* [Action item]:
Please give the data again in full, exactly as provided.

====== Records provided ======

r²SCAN+rVV10 run on SnNb₂S₆ (space group No. 164) finished: lowest zone-centre optic mode frequency (negative when imaginary) = 25.33 cm-1
r2SCAN meta-GGA run on Zn₃S₂Se (space group No. 119), ε_biax = -0.5% in the (001) plane finished: lattice constant a = 3.855 Å, cell parameter along the c axis = 16.54 Å, theoretical density = 4.583 g/cm^3, mean distance to the closest neighbouring atom = 2.356 Å, min. Zn–1NN distance = 2.342 Å, maximum first-shell Zn–neighbour separation r_max = 2.427 Å
MACE-MPA-0 (machine-learned potential) run on CuAlC₂O₆ (space group No. 148) finished: average volume per atom = 9.7 Å³ per atom
revPBE run on As₂Te₂Se, nanosheet finished: calculated E_g (direct) = 1.164 eV
DFT (PBE) run on gamma-iron (remark: not the ground state) finished: average volume per atom = 10.5 Å³ per atom; vs measured: volume = 11.58 Å³/atom (diffraction)
DFT (PBEsol) run on Bi2FeAlSe6 (space group R3) finished: maximum site-projected spin moment = 3.328 μB
rev-vdW-DF2 run on hexagonal boron nitride finished: formation energy per atom = -1.35 eV atom⁻¹; vs measured: formation enthalpy = -59.97 kcal/mol (hexagonal, 298 K, fluorine combustion calorimetry)
DFT-LDA run on Ga₄N₃Cl₃, nanosheet, uniaxially strained by +2% along a shortest lattice vector, transverse dimensions unchanged finished: hole effective mass m_h* harmonically averaged over directions = 2.128 m_e, E_strain = 4.672 meV atom⁻¹, in-plane uniaxial stress (+ tensile, − compressive) = 2.950 N/m
DFT (PBEsol) run on LiBTe₂ (space group No. 160) finished: electronic density of states near the Fermi level (within about 0.2 eV) = 0.288 states/eV per atom, average Fermi velocity = 3.441 10⁵ m/s
r²SCAN+D3(BJ) run on P-gold monobromide, ε_biax = +1.2% in the (001) plane finished: average volume per atom = 27.7 Å³ per atom; vs measured: unstrained AuBr (P42/ncm): volume = 28.02 Å³/atom (diffraction)
DFT (PBE) run on CaBe₂CS (space group No. 156), ε_biax = +2.4% in the (0001) plane finished: lattice constant a = 3.514 Å, cell parameter along the c axis = 6.290 Å, theoretical density = 2.522 g/cm^3, mean distance to the closest neighbouring atom = 2.051 Å, min. Ca–1NN distance = 2.506 Å, maximum first-shell Ca–neighbour separation r_max = 2.955 Å
TPSS run on BiSb (space group R3m) finished: average volume per atom = 33.6 Å³ per atom
PBE0@PBE run on Mo2Se3Te, sheet (remark: doubtful) finished: EA = 3.43 eV
GW (G0W0 from PBE) run on wurtzite lithium fluoride, ε_biax = +2% in the (0001) plane finished: calculated E_g (direct) = 11.81 eV; vs measured: unstrained LiF (NaCl structure, Fm-3m): band gap = 13.6 eV
r²SCAN+D3(BJ) run on ordered Ga₀.₇₅Al₀.₂₅N (space group No. 8), Cm ordering, 33% unlike pairs (remark: doubtful: it includes the strain energy of another functional's geometry) finished: formation energy per atom = -0.89 eV atom⁻¹
r2SCAN meta-GGA run on In3Ga2AlP6 (space group Cm), +2% uniaxial strain along [100] finished: average volume per atom = 23.2 Å³ per atom
DFT (PBEsol) run on wurtzite aluminium phosphide (space group No. 186) finished: average volume per atom = 20.5 Å³ per atom
r2SCAN meta-GGA run on MgLu (space group No. 221) finished: average volume per atom = 25.7 Å³ per atom; vs measured: volume = 25.89 Å³/atom (diffraction)
r2SCAN meta-GGA run on HgMnTe₂ (space group No. 115) (remark: not the ground state) finished: maximum site-projected spin moment = 4.404 μB
DFT (PBE) run on HfV₃Mn₁₂ (space group No. 25) finished: formation energy per atom = 0.10 eV atom⁻¹
PET-OMat-S (machine-learned potential) run on Pt₄Au₃ (space group No. 160), +1% [0001] uniaxial strain finished: E_strain = 0.635 meV atom⁻¹, uniaxial tensile stress (negative in compression) = 1.260 GPa
DFT-LDA run on InGaSSe (space group No. 156), ε_biax = -1.5% in the (0001) plane finished: hole effective mass m_h* harmonically averaged over directions = 0.237 m_e
PBE+D3(BJ) run on ordered MoS₁.₂₅Se₀.₇₅ (space group No. 156), ε_biax = +2.4% in the (0001) plane (remark: doubtful: the gap is so narrow that the bands may be inverted) finished: hole effective mass m_h* harmonically averaged over directions = 0.753 m_e
optB88-vdW run on WHf2SiO8 (space group P3m1) finished: calculated band gap = 0.00 eV
MACE-MPA-0 (machine-learned potential) run on Zr3N2O3 (space group Cmc21), +2.25% biaxial strain in the (001) plane finished: average volume per atom = 15.2 Å³ per atom
PET-OMAD-S (machine-learned potential) run on ordered Si₃.₅Ge₀.₅C₃ (space group No. 8) finished: lowest zone-centre optic mode frequency (negative when imaginary) = 38.33 cm-1
r2SCAN meta-GGA run on Al₃P₂As (space group No. 44) finished: formation energy per atom = -0.71 eV atom⁻¹
r2SCAN meta-GGA run on Sr2InTaO6 (space group Fm-3m) (remark: doubtful: it includes the strain energy of another functional's geometry) finished: formation energy per atom = -2.97 eV atom⁻¹
DFT (PBE) run on L12 TaIr3 (space group Pm-3m) finished: lowest zone-centre optic mode frequency (negative when imaginary) = 123.8 cm-1
RPBE run on LiRhF₆ (space group No. 148) finished: electronic density of states near the Fermi level (within about 0.2 eV) = 0.778 states/eV per atom, spin polarization P close to the Fermi level = -99.98 %, maximum site-projected spin moment = 0.931 μB
DFT (PBEsol) run on TiTaMo₂ (space group No. 44) finished: average volume per atom = 15.9 Å³ per atom
DFT-LDA run on PbBi₂SnO₆ (space group No. 146) finished: theoretical density = 9.245 g/cm^3, mean distance to the closest neighbouring atom = 2.167 Å, lattice constant a = 5.969 Å, cell parameter along the c axis = 14.67 Å, average distance from the Sn site to its 6 nearest neighbors = 2.095 Å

======

* [Answer space]:
r²SCAN+rVV10 run on SnNb₂S₆ (space group No. 164) finished: lowest zone-centre optic mode frequency (negative when imaginary) = 25.33 cm-1
r2SCAN meta-GGA run on Zn₃S₂Se (space group No. 119), ε_biax = -0.5% in the (001) plane finished: lattice constant a = 3.855 Å, cell parameter along the c axis = 16.54 Å, theoretical density = 4.583 g/cm^3, mean distance to the closest neighbouring atom = 2.356 Å, min. Zn–1NN distance = 2.342 Å, maximum first-shell Zn–neighbour separation r_max = 2.427 Å
MACE-MPA-0 (machine-learned potential) run on CuAlC₂O₆ (space group No. 148) finished: average volume per atom = 9.7 Å³ per atom
revPBE run on As₂Te₂Se, nanosheet finished: calculated E_g (direct) = 1.164 eV
DFT (PBE) run on gamma-iron (remark: not the ground state) finished: average volume per atom = 10.5 Å³ per atom; vs measured: volume = 11.58 Å³/atom (diffraction)
DFT (PBEsol) run on Bi2FeAlSe6 (space group R3) finished: maximum site-projected spin moment = 3.328 μB
rev-vdW-DF2 run on hexagonal boron nitride finished: formation energy per atom = -1.35 eV atom⁻¹; vs measured: formation enthalpy = -59.97 kcal/mol (hexagonal, 298 K, fluorine combustion calorimetry)
DFT-LDA run on Ga₄N₃Cl₃, nanosheet, uniaxially strained by +2% along a shortest lattice vector, transverse dimensions unchanged finished: hole effective mass m_h* harmonically averaged over directions = 2.128 m_e, E_strain = 4.672 meV atom⁻¹, in-plane uniaxial stress (+ tensile, − compressive) = 2.950 N/m
DFT (PBEsol) run on LiBTe₂ (space group No. 160) finished: electronic density of states near the Fermi level (within about 0.2 eV) = 0.288 states/eV per atom, average Fermi velocity = 3.441 10⁵ m/s
r²SCAN+D3(BJ) run on P-gold monobromide, ε_biax = +1.2% in the (001) plane finished: average volume per atom = 27.7 Å³ per atom; vs measured: unstrained AuBr (P42/ncm): volume = 28.02 Å³/atom (diffraction)
DFT (PBE) run on CaBe₂CS (space group No. 156), ε_biax = +2.4% in the (0001) plane finished: lattice constant a = 3.514 Å, cell parameter along the c axis = 6.290 Å, theoretical density = 2.522 g/cm^3, mean distance to the closest neighbouring atom = 2.051 Å, min. Ca–1NN distance = 2.506 Å, maximum first-shell Ca–neighbour separation r_max = 2.955 Å
TPSS run on BiSb (space group R3m) finished: average volume per atom = 33.6 Å³ per atom
PBE0@PBE run on Mo2Se3Te, sheet (remark: doubtful) finished: EA = 3.43 eV
GW (G0W0 from PBE) run on wurtzite lithium fluoride, ε_biax = +2% in the (0001) plane finished: calculated E_g (direct) = 11.81 eV; vs measured: unstrained LiF (NaCl structure, Fm-3m): band gap = 13.6 eV
r²SCAN+D3(BJ) run on ordered Ga₀.₇₅Al₀.₂₅N (space group No. 8), Cm ordering, 33% unlike pairs (remark: doubtful: it includes the strain energy of another functional's geometry) finished: formation energy per atom = -0.89 eV atom⁻¹
r2SCAN meta-GGA run on In3Ga2AlP6 (space group Cm), +2% uniaxial strain along [100] finished: average volume per atom = 23.2 Å³ per atom
DFT (PBEsol) run on wurtzite aluminium phosphide (space group No. 186) finished: average volume per atom = 20.5 Å³ per atom
r2SCAN meta-GGA run on MgLu (space group No. 221) finished: average volume per atom = 25.7 Å³ per atom; vs measured: volume = 25.89 Å³/atom (diffraction)
r2SCAN meta-GGA run on HgMnTe₂ (space group No. 115) (remark: not the ground state) finished: maximum site-projected spin moment = 4.404 μB
DFT (PBE) run on HfV₃Mn₁₂ (space group No. 25) finished: formation energy per atom = 0.10 eV atom⁻¹
PET-OMat-S (machine-learned potential) run on Pt₄Au₃ (space group No. 160), +1% [0001] uniaxial strain finished: E_strain = 0.635 meV atom⁻¹, uniaxial tensile stress (negative in compression) = 1.260 GPa
DFT-LDA run on InGaSSe (space group No. 156), ε_biax = -1.5% in the (0001) plane finished: hole effective mass m_h* harmonically averaged over directions = 0.237 m_e
PBE+D3(BJ) run on ordered MoS₁.₂₅Se₀.₇₅ (space group No. 156), ε_biax = +2.4% in the (0001) plane (remark: doubtful: the gap is so narrow that the bands may be inverted) finished: hole effective mass m_h* harmonically averaged over directions = 0.753 m_e
optB88-vdW run on WHf2SiO8 (space group P3m1) finished: calculated band gap = 0.00 eV
MACE-MPA-0 (machine-learned potential) run on Zr3N2O3 (space group Cmc21), +2.25% biaxial strain in the (001) plane finished: average volume per atom = 15.2 Å³ per atom
PET-OMAD-S (machine-learned potential) run on ordered Si₃.₅Ge₀.₅C₃ (space group No. 8) finished: lowest zone-centre optic mode frequency (negative when imaginary) = 38.33 cm-1
r2SCAN meta-GGA run on Al₃P₂As (space group No. 44) finished: formation energy per atom = -0.71 eV atom⁻¹
r2SCAN meta-GGA run on Sr2InTaO6 (space group Fm-3m) (remark: doubtful: it includes the strain energy of another functional's geometry) finished: formation energy per atom = -2.97 eV atom⁻¹
DFT (PBE) run on L12 TaIr3 (space group Pm-3m) finished: lowest zone-centre optic mode frequency (negative when imaginary) = 123.8 cm-1
RPBE run on LiRhF₆ (space group No. 148) finished: electronic density of states near the Fermi level (within about 0.2 eV) = 0.778 states/eV per atom, spin polarization P close to the Fermi level = -99.98 %, maximum site-projected spin moment = 0.931 μB
DFT (PBEsol) run on TiTaMo₂ (space group No. 44) finished: average volume per atom = 15.9 Å³ per atom
DFT-LDA run on PbBi₂SnO₆ (space group No. 146) finished: theoretical density = 9.245 g/cm^3, mean distance to the closest neighbouring atom = 2.167 Å, lattice constant a = 5.969 Å, cell parameter along the c axis = 14.67 Å, average distance from the Sn site to its 6 nearest neighbors = 2.095 Å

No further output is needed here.